WHAT THIS TASK INVOLVES: In the passage on shuffling and random indices, what determines the number of operation groups identified in operation S40?

PROVIDED PASSAGE:

In addition, in the table of FIGS. 8 and 9, a common (1-1)^th random index may be applied to operation steps 13 and 15 whose associated secret information is y among operation steps having the same operation length of k×n, a (2-1)^th random index may be applied to operation step 23 whose associated secret information is s₂, a (3-1)^th random index may be applied to operation step 25 whose associated secret information is (s₁, s₂), a common (4-1)^th random index may be applied to operation steps 28 and 29 whose associated secret information is t₀, and a (5-1)^th random index may be applied to operation step 31 whose associated secret information is (t₀, s₂, y).

As described above, when shuffling is applied to operations including secret information, operations having the same associated secret information among operations having the same operation length but different associated secret information may be grouped together, and a common random index may be applied to the grouped operations. This can increase attack complexity for side-channel attacks.

As an embodiment, in operation S23, the computing system 100 may generate different random indices for the identified operations. Here, the computing system 100 may perform operation S23 in response to mode (c) being selected according to user input.

As an example, in the table of FIG. 6, different random indices may be applied to operation steps regardless of whether the operation steps have the same operation length or associated secret information. Similarly, in the table of FIGS. 8 and 9, different random indices may also be applied to operation steps.

In this case, since a random number is generated for each of all operations of the key generation process 50 and the signature generation process 70, a greater number of random indices than the number of random indices generated in operation S21 corresponding to mode (a) and the number of random indices generated in operation S22 corresponding to mode (b) are generated.

According to the embodiment of the present disclosure described above, in a polynomial-based security algorithm, when shuffling is applied to operations including secret information to prevent leakage of the secret information by external attacks, a random index may be applied in various ways in consideration of whether the operations have the same operation length and whether the operations use the same secret information.

By classifying operations in various ways according to shuffling complexity and applying the same index to operations having the same complexity, it is possible to minimize the load of random index generation and reduce overload in the entire key generation and signature generation processes. In addition, by applying a random index according to shuffling complexity, it is possible to secure safety against leakage of the random index.

Operations additionally performed after the operations illustrated in FIG. 1 will now be described using FIGS. 3 and 4.

Referring to FIG. 3, the computing system 100 may additionally perform operations S40 and S50 after performing operations S10 through S30 described in FIG. 1.

In operation S40, the computing system 100 identifies a first operation group and a second operation group based on the type of operation and the order of operations. Here, the number of operation groups identified may be determined by the number of pieces of secret information used in a calculation process. That is, if there are two pieces of secret information, two operation groups including operations related to each piece of secret information may be identified. If there are three pieces of secret information, three operation groups including operations related to each piece of secret information may be identified.

DATASET EXTRACT:
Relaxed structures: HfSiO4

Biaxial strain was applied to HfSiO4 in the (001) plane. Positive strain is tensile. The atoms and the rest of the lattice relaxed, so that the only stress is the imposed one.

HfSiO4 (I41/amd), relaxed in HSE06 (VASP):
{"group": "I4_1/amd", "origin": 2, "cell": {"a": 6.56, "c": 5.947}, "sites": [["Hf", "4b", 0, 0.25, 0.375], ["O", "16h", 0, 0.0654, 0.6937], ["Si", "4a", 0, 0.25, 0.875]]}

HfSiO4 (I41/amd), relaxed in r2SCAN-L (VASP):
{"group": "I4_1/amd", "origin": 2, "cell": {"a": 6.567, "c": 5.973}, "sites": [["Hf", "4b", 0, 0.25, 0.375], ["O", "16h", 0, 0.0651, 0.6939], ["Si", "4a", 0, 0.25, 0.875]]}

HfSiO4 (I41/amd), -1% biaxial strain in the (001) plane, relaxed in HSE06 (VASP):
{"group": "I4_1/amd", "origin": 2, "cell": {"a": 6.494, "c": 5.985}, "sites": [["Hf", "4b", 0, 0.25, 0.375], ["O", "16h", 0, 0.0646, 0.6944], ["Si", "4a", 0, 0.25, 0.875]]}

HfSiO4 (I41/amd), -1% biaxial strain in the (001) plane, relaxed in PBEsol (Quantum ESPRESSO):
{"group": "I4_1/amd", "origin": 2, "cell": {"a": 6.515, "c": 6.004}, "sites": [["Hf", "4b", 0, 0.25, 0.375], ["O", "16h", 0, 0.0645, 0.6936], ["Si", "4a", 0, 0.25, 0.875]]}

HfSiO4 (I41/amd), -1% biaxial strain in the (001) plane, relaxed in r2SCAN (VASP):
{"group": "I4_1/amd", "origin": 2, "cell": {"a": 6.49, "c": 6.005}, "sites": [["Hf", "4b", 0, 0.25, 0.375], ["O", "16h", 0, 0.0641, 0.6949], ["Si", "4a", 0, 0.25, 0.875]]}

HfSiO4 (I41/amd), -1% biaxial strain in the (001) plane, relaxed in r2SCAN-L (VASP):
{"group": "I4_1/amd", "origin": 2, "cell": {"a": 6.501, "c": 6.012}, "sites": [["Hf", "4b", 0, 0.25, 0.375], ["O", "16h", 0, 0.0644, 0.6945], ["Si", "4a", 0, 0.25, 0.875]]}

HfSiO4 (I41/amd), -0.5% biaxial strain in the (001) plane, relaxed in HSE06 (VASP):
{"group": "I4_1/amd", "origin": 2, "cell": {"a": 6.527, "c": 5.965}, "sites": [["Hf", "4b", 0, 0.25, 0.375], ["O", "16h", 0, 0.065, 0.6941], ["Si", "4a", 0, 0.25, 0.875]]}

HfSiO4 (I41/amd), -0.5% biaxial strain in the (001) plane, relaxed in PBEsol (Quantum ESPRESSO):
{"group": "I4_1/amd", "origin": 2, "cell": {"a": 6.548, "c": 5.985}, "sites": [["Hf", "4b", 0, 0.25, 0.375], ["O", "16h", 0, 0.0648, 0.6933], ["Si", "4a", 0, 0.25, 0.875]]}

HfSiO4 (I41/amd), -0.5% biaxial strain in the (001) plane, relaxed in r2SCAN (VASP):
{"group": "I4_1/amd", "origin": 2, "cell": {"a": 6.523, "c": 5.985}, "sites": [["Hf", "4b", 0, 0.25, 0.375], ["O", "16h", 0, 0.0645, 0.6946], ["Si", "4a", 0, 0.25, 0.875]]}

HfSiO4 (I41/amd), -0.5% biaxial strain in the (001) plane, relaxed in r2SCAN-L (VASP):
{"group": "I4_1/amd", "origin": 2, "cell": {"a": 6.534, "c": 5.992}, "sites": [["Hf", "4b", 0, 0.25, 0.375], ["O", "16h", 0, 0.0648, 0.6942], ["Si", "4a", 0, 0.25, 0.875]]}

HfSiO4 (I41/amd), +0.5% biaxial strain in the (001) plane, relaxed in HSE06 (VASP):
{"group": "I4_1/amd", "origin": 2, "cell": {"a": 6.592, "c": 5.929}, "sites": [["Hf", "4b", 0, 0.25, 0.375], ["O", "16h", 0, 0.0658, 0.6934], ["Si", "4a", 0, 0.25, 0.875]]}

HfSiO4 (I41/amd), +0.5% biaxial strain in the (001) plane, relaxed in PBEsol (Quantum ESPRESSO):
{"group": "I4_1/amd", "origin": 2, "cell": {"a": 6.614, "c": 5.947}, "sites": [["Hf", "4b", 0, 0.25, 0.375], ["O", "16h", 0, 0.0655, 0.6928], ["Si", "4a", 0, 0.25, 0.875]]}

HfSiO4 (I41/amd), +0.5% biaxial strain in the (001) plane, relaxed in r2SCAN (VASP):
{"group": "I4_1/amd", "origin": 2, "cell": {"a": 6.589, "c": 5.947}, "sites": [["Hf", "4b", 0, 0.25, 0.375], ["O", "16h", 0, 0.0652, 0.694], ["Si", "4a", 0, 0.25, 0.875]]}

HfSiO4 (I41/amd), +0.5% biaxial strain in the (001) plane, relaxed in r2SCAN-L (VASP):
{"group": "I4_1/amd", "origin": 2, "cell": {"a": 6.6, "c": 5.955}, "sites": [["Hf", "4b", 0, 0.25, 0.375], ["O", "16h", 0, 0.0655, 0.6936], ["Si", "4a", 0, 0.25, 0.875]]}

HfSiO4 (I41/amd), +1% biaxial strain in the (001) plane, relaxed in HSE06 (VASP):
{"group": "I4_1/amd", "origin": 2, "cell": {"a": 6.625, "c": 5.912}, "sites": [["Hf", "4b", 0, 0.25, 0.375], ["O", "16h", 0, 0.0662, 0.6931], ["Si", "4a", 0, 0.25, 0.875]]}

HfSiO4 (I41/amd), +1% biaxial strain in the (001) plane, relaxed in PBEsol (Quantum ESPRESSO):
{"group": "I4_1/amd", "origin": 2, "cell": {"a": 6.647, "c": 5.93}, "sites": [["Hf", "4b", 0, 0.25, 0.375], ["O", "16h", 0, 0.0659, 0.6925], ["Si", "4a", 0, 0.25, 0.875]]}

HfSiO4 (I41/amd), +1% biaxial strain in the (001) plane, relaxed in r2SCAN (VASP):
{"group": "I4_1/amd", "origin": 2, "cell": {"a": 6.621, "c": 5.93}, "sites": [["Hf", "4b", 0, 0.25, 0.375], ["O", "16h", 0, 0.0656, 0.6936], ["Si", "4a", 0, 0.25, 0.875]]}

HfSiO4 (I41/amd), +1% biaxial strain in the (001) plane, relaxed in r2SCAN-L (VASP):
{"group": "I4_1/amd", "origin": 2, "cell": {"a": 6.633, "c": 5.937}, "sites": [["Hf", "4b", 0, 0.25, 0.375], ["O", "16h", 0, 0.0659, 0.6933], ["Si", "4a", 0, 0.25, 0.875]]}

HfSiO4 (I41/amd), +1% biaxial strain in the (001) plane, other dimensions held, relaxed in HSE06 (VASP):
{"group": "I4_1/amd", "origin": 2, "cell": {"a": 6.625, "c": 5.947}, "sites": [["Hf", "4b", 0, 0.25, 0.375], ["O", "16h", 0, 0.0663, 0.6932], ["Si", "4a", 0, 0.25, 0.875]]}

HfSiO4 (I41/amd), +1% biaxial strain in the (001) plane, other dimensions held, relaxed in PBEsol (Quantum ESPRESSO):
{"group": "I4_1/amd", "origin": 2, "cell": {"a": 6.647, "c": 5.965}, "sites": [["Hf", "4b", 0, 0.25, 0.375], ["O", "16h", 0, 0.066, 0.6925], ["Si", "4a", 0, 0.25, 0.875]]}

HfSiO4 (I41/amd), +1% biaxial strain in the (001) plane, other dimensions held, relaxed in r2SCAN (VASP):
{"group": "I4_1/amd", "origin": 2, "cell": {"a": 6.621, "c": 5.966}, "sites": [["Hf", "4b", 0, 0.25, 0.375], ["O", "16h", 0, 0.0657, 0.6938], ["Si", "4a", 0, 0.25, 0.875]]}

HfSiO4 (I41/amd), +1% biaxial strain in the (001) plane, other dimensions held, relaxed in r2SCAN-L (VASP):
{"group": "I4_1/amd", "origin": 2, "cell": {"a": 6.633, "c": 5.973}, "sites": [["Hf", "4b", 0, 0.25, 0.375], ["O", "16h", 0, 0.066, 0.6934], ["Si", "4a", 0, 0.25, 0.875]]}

...

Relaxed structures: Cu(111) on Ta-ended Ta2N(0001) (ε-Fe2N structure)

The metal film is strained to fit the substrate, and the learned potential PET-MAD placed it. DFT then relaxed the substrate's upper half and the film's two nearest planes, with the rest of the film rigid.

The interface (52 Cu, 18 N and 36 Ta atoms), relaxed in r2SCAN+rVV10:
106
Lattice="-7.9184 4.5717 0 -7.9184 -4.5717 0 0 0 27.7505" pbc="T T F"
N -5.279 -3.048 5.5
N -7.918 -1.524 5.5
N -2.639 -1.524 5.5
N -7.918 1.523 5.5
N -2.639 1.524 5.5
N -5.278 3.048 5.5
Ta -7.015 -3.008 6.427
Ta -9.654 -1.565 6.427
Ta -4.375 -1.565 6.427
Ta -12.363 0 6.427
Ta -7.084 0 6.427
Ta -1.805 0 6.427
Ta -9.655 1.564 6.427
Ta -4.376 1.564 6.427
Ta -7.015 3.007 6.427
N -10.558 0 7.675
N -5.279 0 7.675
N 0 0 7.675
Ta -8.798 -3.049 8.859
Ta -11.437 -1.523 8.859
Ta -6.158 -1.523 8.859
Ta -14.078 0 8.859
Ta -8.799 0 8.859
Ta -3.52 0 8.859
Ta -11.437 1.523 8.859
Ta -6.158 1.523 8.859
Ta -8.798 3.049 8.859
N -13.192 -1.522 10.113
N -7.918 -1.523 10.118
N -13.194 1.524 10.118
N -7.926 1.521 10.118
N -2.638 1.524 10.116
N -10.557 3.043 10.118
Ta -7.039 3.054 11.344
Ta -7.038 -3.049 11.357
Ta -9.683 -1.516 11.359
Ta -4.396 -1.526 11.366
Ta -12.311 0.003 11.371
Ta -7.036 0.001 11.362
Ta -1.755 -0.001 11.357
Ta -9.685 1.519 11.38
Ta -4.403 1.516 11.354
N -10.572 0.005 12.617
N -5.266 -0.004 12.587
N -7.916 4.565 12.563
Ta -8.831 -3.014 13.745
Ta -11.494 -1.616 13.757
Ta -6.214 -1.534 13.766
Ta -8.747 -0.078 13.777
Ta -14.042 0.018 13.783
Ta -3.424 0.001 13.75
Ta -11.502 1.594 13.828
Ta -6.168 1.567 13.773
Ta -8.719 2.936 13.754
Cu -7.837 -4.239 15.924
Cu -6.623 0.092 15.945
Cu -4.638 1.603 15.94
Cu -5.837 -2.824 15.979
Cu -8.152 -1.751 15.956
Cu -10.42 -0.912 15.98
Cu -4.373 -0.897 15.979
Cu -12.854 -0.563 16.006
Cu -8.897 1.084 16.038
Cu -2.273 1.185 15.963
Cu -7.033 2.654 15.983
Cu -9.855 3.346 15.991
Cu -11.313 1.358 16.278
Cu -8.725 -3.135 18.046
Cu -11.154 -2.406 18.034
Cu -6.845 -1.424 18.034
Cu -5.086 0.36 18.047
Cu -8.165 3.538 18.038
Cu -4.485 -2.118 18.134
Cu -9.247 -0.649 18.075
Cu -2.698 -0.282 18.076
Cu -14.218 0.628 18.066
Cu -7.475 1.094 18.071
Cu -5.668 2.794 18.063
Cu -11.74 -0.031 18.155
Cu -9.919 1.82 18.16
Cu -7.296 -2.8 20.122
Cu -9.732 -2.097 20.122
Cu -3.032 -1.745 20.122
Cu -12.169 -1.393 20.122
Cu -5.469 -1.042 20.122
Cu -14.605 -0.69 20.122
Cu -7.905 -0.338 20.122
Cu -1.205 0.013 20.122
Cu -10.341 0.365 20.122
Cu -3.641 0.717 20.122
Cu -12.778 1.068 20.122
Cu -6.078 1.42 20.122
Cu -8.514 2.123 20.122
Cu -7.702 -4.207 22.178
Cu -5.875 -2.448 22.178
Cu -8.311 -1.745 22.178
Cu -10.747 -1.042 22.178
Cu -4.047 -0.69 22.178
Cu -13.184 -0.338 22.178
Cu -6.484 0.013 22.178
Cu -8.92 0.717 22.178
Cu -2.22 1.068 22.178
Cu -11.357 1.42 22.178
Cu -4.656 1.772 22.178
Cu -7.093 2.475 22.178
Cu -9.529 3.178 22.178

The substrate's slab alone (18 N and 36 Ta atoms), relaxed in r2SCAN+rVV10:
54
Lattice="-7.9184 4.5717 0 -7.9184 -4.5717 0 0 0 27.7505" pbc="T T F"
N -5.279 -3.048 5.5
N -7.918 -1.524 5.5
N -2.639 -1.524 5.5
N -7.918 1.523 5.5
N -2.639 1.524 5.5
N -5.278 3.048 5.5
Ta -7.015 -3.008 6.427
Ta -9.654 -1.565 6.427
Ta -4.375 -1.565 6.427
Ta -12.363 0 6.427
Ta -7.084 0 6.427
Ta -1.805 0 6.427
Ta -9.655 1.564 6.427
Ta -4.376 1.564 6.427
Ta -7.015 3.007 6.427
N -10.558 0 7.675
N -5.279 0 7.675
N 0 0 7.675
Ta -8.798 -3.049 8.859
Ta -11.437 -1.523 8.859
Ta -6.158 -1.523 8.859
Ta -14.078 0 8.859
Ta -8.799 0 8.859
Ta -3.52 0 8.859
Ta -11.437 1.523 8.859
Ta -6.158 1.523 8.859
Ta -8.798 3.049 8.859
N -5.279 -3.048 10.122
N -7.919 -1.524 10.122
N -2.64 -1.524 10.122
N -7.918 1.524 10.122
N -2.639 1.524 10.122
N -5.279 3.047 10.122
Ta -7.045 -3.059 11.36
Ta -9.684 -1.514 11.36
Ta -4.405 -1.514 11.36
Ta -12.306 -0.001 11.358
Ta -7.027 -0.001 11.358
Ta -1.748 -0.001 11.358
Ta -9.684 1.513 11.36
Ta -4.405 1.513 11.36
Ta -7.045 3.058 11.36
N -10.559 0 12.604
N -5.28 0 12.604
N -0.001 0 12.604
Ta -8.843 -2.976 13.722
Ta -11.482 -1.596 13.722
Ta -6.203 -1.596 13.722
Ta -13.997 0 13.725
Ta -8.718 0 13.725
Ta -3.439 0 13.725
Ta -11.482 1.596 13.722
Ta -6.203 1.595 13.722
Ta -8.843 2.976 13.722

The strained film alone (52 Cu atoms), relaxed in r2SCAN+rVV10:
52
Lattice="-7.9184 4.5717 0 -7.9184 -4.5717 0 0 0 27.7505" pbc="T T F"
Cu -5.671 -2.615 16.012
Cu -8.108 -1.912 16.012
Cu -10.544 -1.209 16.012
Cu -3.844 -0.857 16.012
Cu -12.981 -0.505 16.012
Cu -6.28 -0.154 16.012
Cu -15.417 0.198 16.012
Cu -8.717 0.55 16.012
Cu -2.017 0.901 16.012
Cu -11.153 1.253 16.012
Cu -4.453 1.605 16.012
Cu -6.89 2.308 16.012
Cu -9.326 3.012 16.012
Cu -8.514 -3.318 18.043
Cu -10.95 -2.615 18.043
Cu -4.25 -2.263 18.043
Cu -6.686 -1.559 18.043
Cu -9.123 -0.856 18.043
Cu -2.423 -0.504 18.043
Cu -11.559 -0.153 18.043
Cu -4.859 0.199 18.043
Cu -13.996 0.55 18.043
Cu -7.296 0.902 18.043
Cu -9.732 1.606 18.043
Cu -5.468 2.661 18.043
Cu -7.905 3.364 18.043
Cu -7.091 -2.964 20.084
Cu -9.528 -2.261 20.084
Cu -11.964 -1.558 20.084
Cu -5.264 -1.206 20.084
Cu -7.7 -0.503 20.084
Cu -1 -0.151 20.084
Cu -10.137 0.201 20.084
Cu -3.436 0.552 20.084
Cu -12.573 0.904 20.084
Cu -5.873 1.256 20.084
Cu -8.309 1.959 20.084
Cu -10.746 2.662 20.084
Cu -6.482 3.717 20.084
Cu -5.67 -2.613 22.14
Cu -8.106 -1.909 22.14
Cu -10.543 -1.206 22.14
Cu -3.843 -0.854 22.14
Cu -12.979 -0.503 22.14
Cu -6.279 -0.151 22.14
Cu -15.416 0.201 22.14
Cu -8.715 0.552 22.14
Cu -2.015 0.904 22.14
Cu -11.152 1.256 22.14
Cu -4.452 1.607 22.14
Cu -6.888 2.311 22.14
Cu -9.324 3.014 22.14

...

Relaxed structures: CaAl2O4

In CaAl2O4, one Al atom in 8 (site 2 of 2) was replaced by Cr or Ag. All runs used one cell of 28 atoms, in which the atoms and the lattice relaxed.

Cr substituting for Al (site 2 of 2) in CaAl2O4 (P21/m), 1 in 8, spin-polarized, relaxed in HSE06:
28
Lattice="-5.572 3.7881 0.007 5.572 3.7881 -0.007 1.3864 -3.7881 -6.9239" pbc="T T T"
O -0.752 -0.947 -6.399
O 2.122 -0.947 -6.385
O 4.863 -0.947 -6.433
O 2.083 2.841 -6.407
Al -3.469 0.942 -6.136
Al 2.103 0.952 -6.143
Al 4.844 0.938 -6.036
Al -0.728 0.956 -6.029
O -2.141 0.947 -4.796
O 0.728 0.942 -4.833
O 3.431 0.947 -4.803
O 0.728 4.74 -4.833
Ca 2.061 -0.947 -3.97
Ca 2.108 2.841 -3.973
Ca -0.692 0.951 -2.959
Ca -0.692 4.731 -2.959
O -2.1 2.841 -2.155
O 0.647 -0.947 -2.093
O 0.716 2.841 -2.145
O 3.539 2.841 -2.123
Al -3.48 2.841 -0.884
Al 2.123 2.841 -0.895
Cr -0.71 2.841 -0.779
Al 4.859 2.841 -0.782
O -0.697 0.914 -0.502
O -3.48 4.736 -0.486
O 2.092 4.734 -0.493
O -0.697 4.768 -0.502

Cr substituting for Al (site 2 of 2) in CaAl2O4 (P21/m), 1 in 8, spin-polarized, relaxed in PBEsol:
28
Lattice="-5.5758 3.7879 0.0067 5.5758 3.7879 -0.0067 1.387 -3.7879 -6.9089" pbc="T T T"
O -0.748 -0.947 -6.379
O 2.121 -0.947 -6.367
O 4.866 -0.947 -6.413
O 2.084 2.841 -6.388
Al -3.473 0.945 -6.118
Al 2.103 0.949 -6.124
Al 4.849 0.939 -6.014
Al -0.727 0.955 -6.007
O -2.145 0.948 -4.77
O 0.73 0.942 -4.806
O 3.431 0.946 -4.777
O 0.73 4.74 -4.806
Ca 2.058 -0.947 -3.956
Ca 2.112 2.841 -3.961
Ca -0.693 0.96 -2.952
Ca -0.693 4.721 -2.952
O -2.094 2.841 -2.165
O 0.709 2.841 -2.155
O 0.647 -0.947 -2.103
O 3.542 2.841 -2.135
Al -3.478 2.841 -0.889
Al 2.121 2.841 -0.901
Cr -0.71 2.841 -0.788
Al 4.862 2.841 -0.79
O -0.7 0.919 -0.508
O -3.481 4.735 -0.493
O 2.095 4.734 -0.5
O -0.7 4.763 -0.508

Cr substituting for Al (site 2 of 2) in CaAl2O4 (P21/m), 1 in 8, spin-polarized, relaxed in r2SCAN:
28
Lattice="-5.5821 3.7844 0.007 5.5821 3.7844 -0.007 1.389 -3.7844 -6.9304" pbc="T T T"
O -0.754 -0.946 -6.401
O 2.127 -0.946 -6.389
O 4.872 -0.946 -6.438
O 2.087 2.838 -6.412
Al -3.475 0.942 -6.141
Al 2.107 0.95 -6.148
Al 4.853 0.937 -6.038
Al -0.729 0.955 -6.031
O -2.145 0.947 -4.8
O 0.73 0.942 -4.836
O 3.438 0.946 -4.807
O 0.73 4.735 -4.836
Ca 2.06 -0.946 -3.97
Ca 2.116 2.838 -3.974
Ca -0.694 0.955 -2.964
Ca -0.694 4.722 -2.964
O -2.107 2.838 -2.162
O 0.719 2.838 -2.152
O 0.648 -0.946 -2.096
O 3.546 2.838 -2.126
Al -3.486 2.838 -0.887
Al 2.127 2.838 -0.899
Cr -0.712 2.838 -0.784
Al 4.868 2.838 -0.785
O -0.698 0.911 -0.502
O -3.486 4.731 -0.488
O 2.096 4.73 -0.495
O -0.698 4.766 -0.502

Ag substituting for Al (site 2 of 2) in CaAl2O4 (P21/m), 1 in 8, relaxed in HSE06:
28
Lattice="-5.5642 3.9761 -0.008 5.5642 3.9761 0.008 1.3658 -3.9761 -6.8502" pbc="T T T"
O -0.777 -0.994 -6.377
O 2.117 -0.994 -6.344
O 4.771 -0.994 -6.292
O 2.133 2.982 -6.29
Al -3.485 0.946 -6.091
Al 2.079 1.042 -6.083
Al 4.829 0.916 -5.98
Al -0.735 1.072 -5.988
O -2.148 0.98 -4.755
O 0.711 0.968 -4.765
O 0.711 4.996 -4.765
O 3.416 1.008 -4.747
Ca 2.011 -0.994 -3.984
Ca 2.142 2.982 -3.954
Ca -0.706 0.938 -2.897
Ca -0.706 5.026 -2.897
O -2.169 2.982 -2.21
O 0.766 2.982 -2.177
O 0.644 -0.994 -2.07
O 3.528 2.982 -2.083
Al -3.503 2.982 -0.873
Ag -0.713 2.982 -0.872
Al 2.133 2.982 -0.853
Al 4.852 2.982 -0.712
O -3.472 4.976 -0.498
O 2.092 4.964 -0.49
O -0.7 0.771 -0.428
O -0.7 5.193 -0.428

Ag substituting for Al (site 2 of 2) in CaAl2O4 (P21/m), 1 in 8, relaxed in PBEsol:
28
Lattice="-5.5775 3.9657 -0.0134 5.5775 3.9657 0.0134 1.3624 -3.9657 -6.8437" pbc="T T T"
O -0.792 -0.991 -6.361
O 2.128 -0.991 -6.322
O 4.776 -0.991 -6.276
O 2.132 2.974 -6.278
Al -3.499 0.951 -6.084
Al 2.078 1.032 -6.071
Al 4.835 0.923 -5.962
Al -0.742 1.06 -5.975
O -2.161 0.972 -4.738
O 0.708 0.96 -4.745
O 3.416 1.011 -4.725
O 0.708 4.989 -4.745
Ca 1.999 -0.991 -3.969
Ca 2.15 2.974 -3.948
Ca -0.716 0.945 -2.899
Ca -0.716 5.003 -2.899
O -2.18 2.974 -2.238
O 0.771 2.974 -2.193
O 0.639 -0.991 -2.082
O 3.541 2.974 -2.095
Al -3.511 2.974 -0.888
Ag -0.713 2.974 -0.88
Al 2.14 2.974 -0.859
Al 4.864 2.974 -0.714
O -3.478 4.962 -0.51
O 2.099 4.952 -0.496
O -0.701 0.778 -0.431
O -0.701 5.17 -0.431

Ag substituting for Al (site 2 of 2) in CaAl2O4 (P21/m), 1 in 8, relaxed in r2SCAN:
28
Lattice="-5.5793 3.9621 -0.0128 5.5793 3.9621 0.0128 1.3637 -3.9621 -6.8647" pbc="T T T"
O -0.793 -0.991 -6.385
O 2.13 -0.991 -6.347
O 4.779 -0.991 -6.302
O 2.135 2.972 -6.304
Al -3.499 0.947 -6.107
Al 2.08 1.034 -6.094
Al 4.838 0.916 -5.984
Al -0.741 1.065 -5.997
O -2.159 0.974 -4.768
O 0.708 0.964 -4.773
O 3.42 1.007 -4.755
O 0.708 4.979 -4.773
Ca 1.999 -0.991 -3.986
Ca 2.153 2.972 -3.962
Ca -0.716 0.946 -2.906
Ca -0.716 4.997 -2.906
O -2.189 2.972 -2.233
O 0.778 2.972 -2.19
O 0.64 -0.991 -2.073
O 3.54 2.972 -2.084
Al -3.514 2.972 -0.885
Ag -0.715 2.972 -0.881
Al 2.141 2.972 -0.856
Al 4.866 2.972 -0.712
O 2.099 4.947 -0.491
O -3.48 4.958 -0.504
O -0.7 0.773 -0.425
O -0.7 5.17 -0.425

ANSWER SECTION: The number of pieces of secret information used in a calculation process.